The German Government, like other European Governments, has also brought forward their decarbonisation plans by 10 years, specifically to get off Russian gas, oil and coal rapidly, how are they all going to achieve it? 

How is central Europe including Germany going to get off Russian gas in 13 years? I have absolutely no idea, but what is abundantly clear, is that in addition to rolling out more renewable energy systems and rebuilding large parts of their power grid, they will need to have an aggressive programme of long duration energy storage to manage the energy flows, manage the intermittency and to create a stable power grid from the renewable energy generated. RheEnergise can certainly be a major player in providing the solution.

You are currently submitting your first planning permission in the UK; can you explain the barriers you are experiencing? 

Remarkably few to be honest. We have questions about flora and fauna where we are building, ensuring habitat is preserved and that there is a habitat gain. We also receive questions about how we mitigate and manage any spills, in the unlikely event that they happen, and lastly the visual impact of the project. This is relatively easy to resolve as we plan to bury the pipes and screen the landscape.

You are in the final week of what appears to be a very successful fundraising campaign on CrowdCube, what you’re using the capital from the funding campaign for? 

We have several objectives over the next year, specifically to increase the commercial side of the business seeking early customers and key partnerships. We plan to continue to develop our engineering capabilities across key areas of engineering in particular our ability to process fluids at scale and the continued development of mechanical systems such as HD Hydro specific pumps, turbines, and valves.

Where are you targeting as your first markets? 

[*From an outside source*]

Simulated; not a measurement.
{"formula": "IrPS", "space_group": "P2_13", "property": "point defect", "of": {"defect": "Br on S's site"}, "method": {"name": "DD-RSH-CAM supercell at one k-point, with the atoms held where r²SCAN left them after a search in PBEsol, and corrected for its size", "program": "VASP 6.6.1, with our DFT code for the band gap and the permittivities, and pydefect 0.10.1 for the correction", "known_error": "Seventeen donors' levels were 0.19 eV from measured ones on average, but the six deeper than 0.1 eV were 0.4 off and the worst 1.7."}, "notes": ["Charges from +1 to −1 were calculated, in a supercell of 48 atoms whose images lie 9.8 Å apart. There, at one mean-value k-point, away from Γ, VASP relaxed eleven defect structures with PBEsol, and then, with r²SCAN, the best at each charge that the defect held. A relaxation stops, often at its first step in the second functional, once it is predicted to gain under 4 meV more in the first or 8 meV in the second, and that gain is counted. One that runs out of steps may have up to 50 meV left. The size correction (after Kumagai and Oba) uses a static permittivity of 15.6.", "This method has missed carriers that trap themselves on low-spin Co in its oxides, so it may miss one on Ir here, and a level near a band edge may in truth be deeper.", "Only the nearest neighbours are listed, so longer bonds may be left out.", "The remaining notes are on the crystal's structure and ground state.", "The gap in r²SCAN is typically 20 to 30% too narrow, by our tests."], "caution": "Some of these results are doubtful; see the notes after them.", "structure": {"cell": {"a": 5.667}, "sites": [["Ir", "4a", 0.2562, 0.2562, 0.2562], ["P", "4a", 0.8616, 0.8616, 0.8616], ["S", "4a", 0.64, 0.64, 0.64]], "relaxed_in": "r²SCAN", "starting_structure": "a calculated one from the Materials Project"}, "values": {"host_band_gap_eV": 2.52, "stable_charges": [1, 0, -1], "transition_levels": [{"charges": "+1/0", "above_valence_band_eV": 2.2, "below_conduction_band_eV": 0.32}, {"charges": "0/-1", "above_valence_band_eV": 2.52, "below_conduction_band_eV": 0.01}]}, "ground_state": {"method": "r²SCAN", "program": "our DFT code", "energy_above_hull_meV_per_atom": 14, "magnetic_order": "none"}, "notes_on_the_results": {"notes": ["VASP then ran DD-RSH-CAM on three of the defect's structures and on the perfect cell, with the atoms held. Those are the states that were stable in r²SCAN or might become so, and the hybrid hasn't tested any other charge. The valence-band top is the perfect cell's highest level, moved by r²SCAN's step from its k-point to the true top, and the gap of 2.5 eV is DD-RSH-CAM's by our DFT code. These values leave out spin–orbit coupling, which narrows the ground state's gap by 0.06 eV. DD-RSH-CAM's share of exact exchange falls from 100% at short range to 8% at long range, which is the inverse of the crystal's electronic permittivity, and is half way between at 0.3 Å. Where a band edge is made of d levels whose shell isn't full, DD-RSH-CAM's gap can be far too wide: by 1 to 3 eV in the monoxides from MnO to NiO (Liu et al., 2020, J. Phys.: Condens. Matter 32, 015502). In our tests it is 0.7 eV too wide in TiO₂, whose shell is empty, and in LiCoO₂, whose cobalt has no moment, it is 6.5 eV where HSE06 gives 4.2.", "As the Fermi level rises through the gap, the defect's charge goes from +1 to 0, then −1. (+1/0) lies 2.20 eV above the valence-band top and 0.32 eV below the conduction-band bottom. (0/−1) lies 2.52 eV above the valence-band top and 0.01 eV below the conduction-band bottom.", "Counting from the valence-band top, the study from r²SCAN's energies, in HSE06's gap of 2.7 eV, has (+1/0) at 2.26 eV; (0/−1) at 2.64 eV. That puts (+1/0) 0.45 eV and (0/−1) 0.08 eV below HSE06's conduction-band bottom. Not all of that study's levels are settled.", "At a charge of +1, it has 1 P at 2.37 Å and 3 Ir at 2.48 Å, where S had 1 P at 2.18 Å and 3 Ir at 2.41 Å. At a charge of 0, with one unpaired electron and 42% of the atoms' spin on one P, it has 3 Ir at 2.48 Å and 1 P at 2.58 Å, where S had 1 P at 2.18 Å and 3 Ir at 2.41 Å. At a charge of −1, it has 3 Ir at 2.48 Å and 1 P at 2.71 Å, where S had 1 P at 2.18 Å and 3 Ir at 2.41 Å.", "The level (0/−1) lies so near the conduction-band bottom that the charge −1 may not be stable.", "The remaining notes are on the crystal's structure and ground state.", "The crystal lies 14 meV per atom above another structure of this formula, one built by analogy with a form of IrSbS, in space group Pca2_1."]}, "run_times": {"this_property": ["Our DFT code, r²SCAN DFPT permittivity and Born charges with their ground state (12 atoms, 5×5×5 k-mesh, further k-points of its own for the field's response): 12 s on 16 vCPUs (AMD EPYC).", "Our DFT code, RPA@r²SCAN dielectric matrix at one q-point with its ground state (12 atoms, 4 k-points, 759 empty bands, 150 eV screening cutoff): 11 s on 16 vCPUs (Intel Xeon).", "Our DFT code, DD-RSH-CAM single point (12 atoms, 54 k-points): 27 s on 16 vCPUs (Intel Xeon).", "Our DFT code, DD-RSH-CAM's screened stand-in single point with band energies (12 atoms, 54 k-points, bands at 5 k-points): 51 s on 16 vCPUs (AMD EPYC).", "Our DFT code, r²SCAN single point (12 atoms, 54 k-points): 9 s on 4 vCPUs (Intel Xeon).", "Our DFT code, HSE06 single point with band energies (12 atoms, 54 k-points, bands at 5 k-points): 49 s on 16 vCPUs (AMD EPYC).", "Our DFT code, r²SCAN single point with band energies (12 atoms, 5×5×5 k-mesh, bands at 4 k-points): 8 s on 4 vCPUs (Intel Xeon).", "Our DFT code, r²SCAN DFPT Γ-point phonons, permittivity and Born charges with their ground state (12 atoms, 5×5×5 k-mesh, further k-points of its own for the field's response): 25 s on 16 vCPUs (AMD EPYC).", "pydefect, finite-size charge corrections, 12 runs: 2 s each on 4 vCPUs, summing to 24 s.", "Its runs, timed or not, include those on the perfect crystal, and the semilocal search for the defect's structures."]}}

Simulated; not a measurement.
{"formula": "KPO3NH3", "space_group": "P2_1/c", "property": "lattice thermal conductivity", "of": {"temperature_K": 600}, "method": {"name": "the phonons' Boltzmann equation with three-phonon, four-phonon and isotope scattering, and wave-like tunnelling between branches, on forces from r²SCAN", "program": "The DFT code, phono3py 4.13 and FourPhonon 1.3, with our own scripts for the force constants", "known_error": "In our tests near 300 K, some in PBEsol, crystals that were too anharmonic for this method or had imaginary modes came out at 0.3 to 4 times the measured value."}, "notes": ["The crystal is taken as perfectly ordered, and any mixing of its elements on one kind of site, as in a solid solution, would usually lower the conductivity, and greatly if their masses differ widely.", "An element's sites are numbered in the order in which the structure lists them.", "Wavevectors q are in the reciprocal axes of the conventional cell.", "The remaining notes are on the crystal's structure and ground state.", "The gap in r²SCAN is typically 20 to 30% too narrow, by our tests."], "caution": "Some of these results are doubtful; see the notes after them.", "values": {"conductivity_W_per_m_K": null}, "structure": {"cell": {"a": 6.118, "b": 6.878, "c": 11.872, "beta": 120.42}, "sites": [["K", "4e", 0.0386, 0.0114, 0.2901], ["P", "4e", 0.34, 0.6588, 0.5889], ["O", "4e", 0.1406, 0.7041, 0.4491], ["O", "4e", 0.2698, 0.7155, 0.6896], ["O", "4e", 0.3908, 0.205, 0.8752], ["N", "4e", 0.3354, 0.103, 0.0901], ["H", "4e", 0.1613, 0.1514, 0.0755], ["H", "4e", 0.3566, 0.1525, 0.0133], ["H", "4e", 0.4798, 0.1638, 0.1763]], "relaxed_in": "r²SCAN", "starting_structure": "a calculated one from the Materials Project"}, "ground_state": {"method": "r²SCAN", "program": "dft", "energy_above_hull_meV_per_atom": 0, "magnetic_order": "none"}, "notes_on_the_results": {"notes": ["The conductivity isn't settled, since the calculation gives its phonons a mean width of 10.4% of their frequencies, which is too wide for the method, whose limit is 8%. That width may be the method's error, since the crystal has stiff bonds, with phonons up to 3098 cm⁻¹, and where such bonds swing, as in a molecular ion, this method can overstate four-phonon scattering. Without four-phonon scattering, whose calculated rates are unsure once they are so high, the mean width would be 3.6%. The fitted force constants give no imaginary phonon.", "The solution itself came to 1.21 W/(m K), as a mean over directions. That and the figures below may be far off, and count as no values. In our tests, crystals that were too anharmonic mostly came out at 0.4 to 0.9 times their measured conductivities, but CuI at 4 times. The force constants were fitted to the forces in 70 randomly displaced supercells, with Born charges found by perturbation theory with r²SCAN.", "By direction, the solution came to 1.55 W/(m K) along a, 0.92 along b and 1.24 along c, and its principal values are 0.92, 1.15 and 1.55. The lowest lies along b.", "The heat capacity is 2.45 MJ/(m³ K). In displacements as large as classical thermal motion's, the cubic forces are 22% of the harmonic ones. The strongest bonds set that figure, which says little of a loosely held atom. Over all the modes, most of which carry little heat, the phonons' widths are on average 10.4% of their frequencies, and would be 3.6% without four-phonon scattering. Four-phonon collisions make 30% of the scattering of those that carry the heat.", "Half of the heat is carried by phonons below 53 cm⁻¹, and nine tenths below 143, in a spectrum that reaches 3098 and whose widest gap runs from 1673 to 2984. Half is carried by free paths of over 4.8 nm, in modes that hold 0.75% of the heat capacity. Half is carried by phonons that are faster than 2.6 km/s, and half by those that live longer than 1.6 ps. These medians follow whichever modes still carry the heat, so more scattering can raise them.", "By frequency, in steps of 50 cm⁻¹ from zero, the shares of the heat are 42, 42, 8, 2, 2, 0, 0 and 1%, with 4% above 400. By branch, counted from the lowest at each wavevector, the first 6 carry 28, 21, 23, 4, 4 and 2%, and the other 102 together 19%.", "These are the 8 modes with the largest shares of the heat on this mesh of 147 wavevectors, each with its number of equivalent wavevectors, its frequency, speed and lifetime, and their joint share: branch 3 at q = (0, 1/7, 0), ×2, 30 cm⁻¹, 4.2 km/s, 9.1 ps, 5.9%; branch 3 at q = (1/7, 0, 0), ×2, 52 cm⁻¹, 5.4 km/s, 2.0 ps, 2.9%; branch 3 at q = (1/7, 1/7, 0), ×4, 60 cm⁻¹, 4.9 km/s, 1.5 ps, 2.9%; branch 1 at q = (0, 1/7, 1/3), ×4, 30 cm⁻¹, 2.7 km/s, 4.0 ps, 2.7%; branch 1 at q = (1/7, 1/7, −1/3), ×4, 30 cm⁻¹, 2.7 km/s, 4.0 ps, 2.5%; branch 1 at q = (1/7, 1/7, 0), ×4, 30 cm⁻¹, 2.7 km/s, 4.2 ps, 2.4%; branch 3 at q = (1/7, 0, −1/3), ×2, 53 cm⁻¹, 4.8 km/s, 1.7 ps, 2.2%; branch 2 at q = (0, 1/7, 0), ×2, 24 cm⁻¹, 3.3 km/s, 5.5 ps, 2.1%. The modes nearest Γ also stand for the longer waves that the mesh misses, so their shares, and those of the lowest frequencies, depend on the mesh. The four-phonon rates are sampled at random, so the lifetime and share of a mode that is scattered mostly that way can be far off.", "It would be 26% higher without four-phonon scattering, the same with one isotope of each element, and the same by relaxation times. Tunnelling between modes gives 59% of it, or 0.71 W/(m K), which is left out of the shares of the heat above. Our own correction for the longest sound waves, which phono3py's mesh samples poorly, gives 7% of the conductivity. In grains of 100 nm, whose walls scatter every phonon, it is 1.17 W/(m K), or 97% as much. That includes 0.71 W/(m K) of tunnelling, which was calculated again with the walls' scattering added to the modes' widths. Of the heat in those grains, tunnelling aside, half is carried below 56 cm⁻¹ and nine tenths below 149, and the lowest three branches carry 69%. With tunnelling, the conductivity within such a grain is 1.51 W/(m K) along a, 0.87 along b and 1.21 along c. Tunnelling isn't calculated again for the mean values without four-phonon scattering and with one isotope of each element, but is held at 0.71 W/(m K).", "By the fitted force constants, the lowest optical mode at Γ is 65 cm⁻¹, with 49% of its kinetic energy on O (25% on O2 and 16% on O3), 29% on K and 14% on P; and the lowest mode of the waves that double the cell, at q = (0, 0, 1/2), is 45 cm⁻¹, moving the atoms mostly along b, with 38% of its kinetic energy on O (17% on O2 and 13% on O3), 30% on K and 21% on P. A mode can be low because its atoms are heavy, so these shares needn't show which atom is held most loosely.", "At 600 K its phonons are strongly damped. Heat then also shifts their frequencies, which is left out, and can change the value by a third or more. The widths and the four-phonon share may be too high, and the conductivity too low, since the crystal has stiff bonds, with phonons up to 3098 cm⁻¹, and where such bonds swing, as in a molecular ion, this method can overstate four-phonon scattering. Hydrogen's zero-point motion is large, and its effect on the force constants is left out. In our test, r²SCAN gave LiH 1.5 times its measured conductivity, and NaH 3 times a pressed pellet's.", "A separate calculation of its harmonic spectrum, by frozen waves, found no imaginary mode at its own wavevectors.", "The remaining notes are on the crystal's structure and ground state.", "Learned potentials relaxed some other structures of this formula and put them higher, and DFT didn't calculate them, so one may still be lower."]}, "run_times": {"this_property": ["Drawing of randomly displaced supercells: 4 s on 4 vCPUs (AMD EPYC).", "r²SCAN single point, 74 runs: from 6 s (144 atoms, 2 k-points) to 27 s (180 atoms, 6 k-points) on 16 vCPUs, summing to 16 min.", "r²SCAN DFPT permittivity and Born charges with their ground state (36 atoms, 24 k-points, further k-points of its own for the field's response): 17 s on 16 vCPUs (AMD EPYC).", "phono3py and FourPhonon, phonon Boltzmann transport with three-phonon scattering and randomly sampled four-phonon processes, after a fit of force constants to given forces (36 atoms, 147 three-phonon q-points): 14 min on 16 vCPUs (AMD EPYC).", "Together these used 7.9 vCPU-hours."]}}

Energy markets across the world are transitioning. Australia is interesting as they have prenominal renewable energy resources and a power grid that already has challenges. Parts of the US could really do with our solution – California, New York, Texas, and Mexico have so many suitable project sites, as do places like Turkey or Saudi-Arabia. There is of course, as mentioned before, the whole of central Europe.

Early customers might be large energy consumers with 24/7 power demands, such as mines and quarries, that wish to both manage their energy costs and decarbonise.

Our challenge is actually very little to do with which market, but how to move fast enough to address the growing opportunities that exist across the world.